See 17.14 to test yourself if you understand this. In fact, 17:14 highlights that the being cleansed did not happen when they heard the word of Jesus (go to the priests) but when they left Jesus. They were told to present themselves to the priests while they were unclean, either meaning that Jesus was giving them permission to be lepers in the temple or that they had faith in the certainty of their healing. A fascinating debate -- either case would be a tremendous example of their faith!
Sentence breakdown: Luke 17:16
NRSV He prostrated himself at Jesus' feet and thanked him. And he was a Samaritan.
Greek και επεσεν επι προσωπον παρα τους ποδας αυτου ευχαριστων αυτω και αυτος ην Σαμαριτης
και επεσεν : Easy way to start a sentence. Ignore the kai (for now at least) and then translate the verb, 3rd person singular aorist: "He fell"

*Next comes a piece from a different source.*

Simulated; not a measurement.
{"formula": "SrMnO(BO3)", "space_group": "Pnma", "property": "band gap", "method": {"name": "HSE06, without phonons or spin–orbit coupling", "program": "dft", "known_error": "In our tests on 44 magnetic insulators of 3d metals, HSE06 missed the measured gap, mostly an edge of absorption, by 0.7 eV on average, and was usually too wide."}, "notes": ["The least direct gap is taken within one spin.", "Excitations within a partly filled d shell can absorb light far below this gap.", "Coordinates of k are in the reciprocal axes of the conventional cell.", "The remaining notes are on the crystal's structure and ground state.", "r²SCAN+U can choose the wrong magnetic order, or give one to a crystal that really has none."], "caution": "The crystal's structure or ground state is in some doubt; see the notes after the results.", "structure": {"cell": {"a": 6.152, "b": 5.986, "c": 8.987}, "sites": [["Sr", "4c", 0.0143, 0.25, 0.3521], ["Mn", "4a", 0, 0, 0], ["B", "4c", 0.1936, 0.25, 0.7427], ["O", "4c", 0.1259, 0.25, 0.0889], ["O", "4c", 0.2323, 0.25, 0.5915], ["O", "8d", 0.1725, 0.0478, 0.8168]], "relaxed_in": "r²SCAN+U (U = 1.7 eV on Mn)", "starting_structure": "a calculated one from the Open Quantum Materials Database"}, "values": {"band_gap_eV": 3.55, "gap_type": "indirect, but nearly direct", "valence_top_at": "Γ", "conduction_bottom_at": "zone-boundary point k = (0, 0.5, 0.5)", "least_direct_gap_eV": 3.57, "least_direct_gap_at": "Γ", "sizes_of_the_largest_moments_within_atomic_spheres_μB": {"Mn": 3.28}}, "ground_state": {"method": "r²SCAN+U", "program": "dft", "energy_above_hull_meV_per_atom": 0, "band_gap_eV": 2.06, "magnetic_order": "ferromagnetic", "kind_of_order_is_decided_in_this_method": false}, "notes_on_the_results": {"notes": ["Both edges belong to the majority spin.", "The remaining notes are on the crystal's structure and ground state.", "The magnetic order is undecided, since the lowest states are too close to rank with confidence.", "The gap depends on the order: in r²SCAN+U and on the same k-points, another state, with opposed spins and no net moment, has a gap that is 0.18 eV wider."]}, "run_times": {"this_property": ["HSE06 single point with band energies (28 atoms, 24 k-points, bands at 5 k-points, spin-polarised): 93 s on 16 vCPUs (AMD EPYC)."]}}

επι προσωπον: Easy preposition: Upon (a) face.
παρα τους ποδας αυτου: Similarly an easy phrase to translate: "at the feet of him." Reminder: αυτου and its various forms, 95% of the time, refer to prepositions. They can mean "very" and "same" but this happens rarely.
So "he fell upon a face at his feet." The NRSV simplifies: He prostrated himself. I like it, although some many not know what "prostrated" means.
ευχαριστων αυτω: Now the sentence gets a bit trickier. However, its still pretty straight forward (as far as circumstantial participles go!). To translate the preposition, let's plug it in:
step one: Determine what type -- circumstantial
step two: rough translation by adding "ing": "giving thanks"
step three: figure out who: "the leper"
step four: adjust tense and voice -- in this case, unnecessary.
step five: put it in the sentence: "He prostrated himself at the feet of Jesus, (the leper) giving thanks."
In this case, because neither the subject nor even the verb tense changes from sentence to participle, its plug and play!
και αυτος ην Σαμαριτης: And he was a Samaritan.
This sentence can be a good review of your pronouns!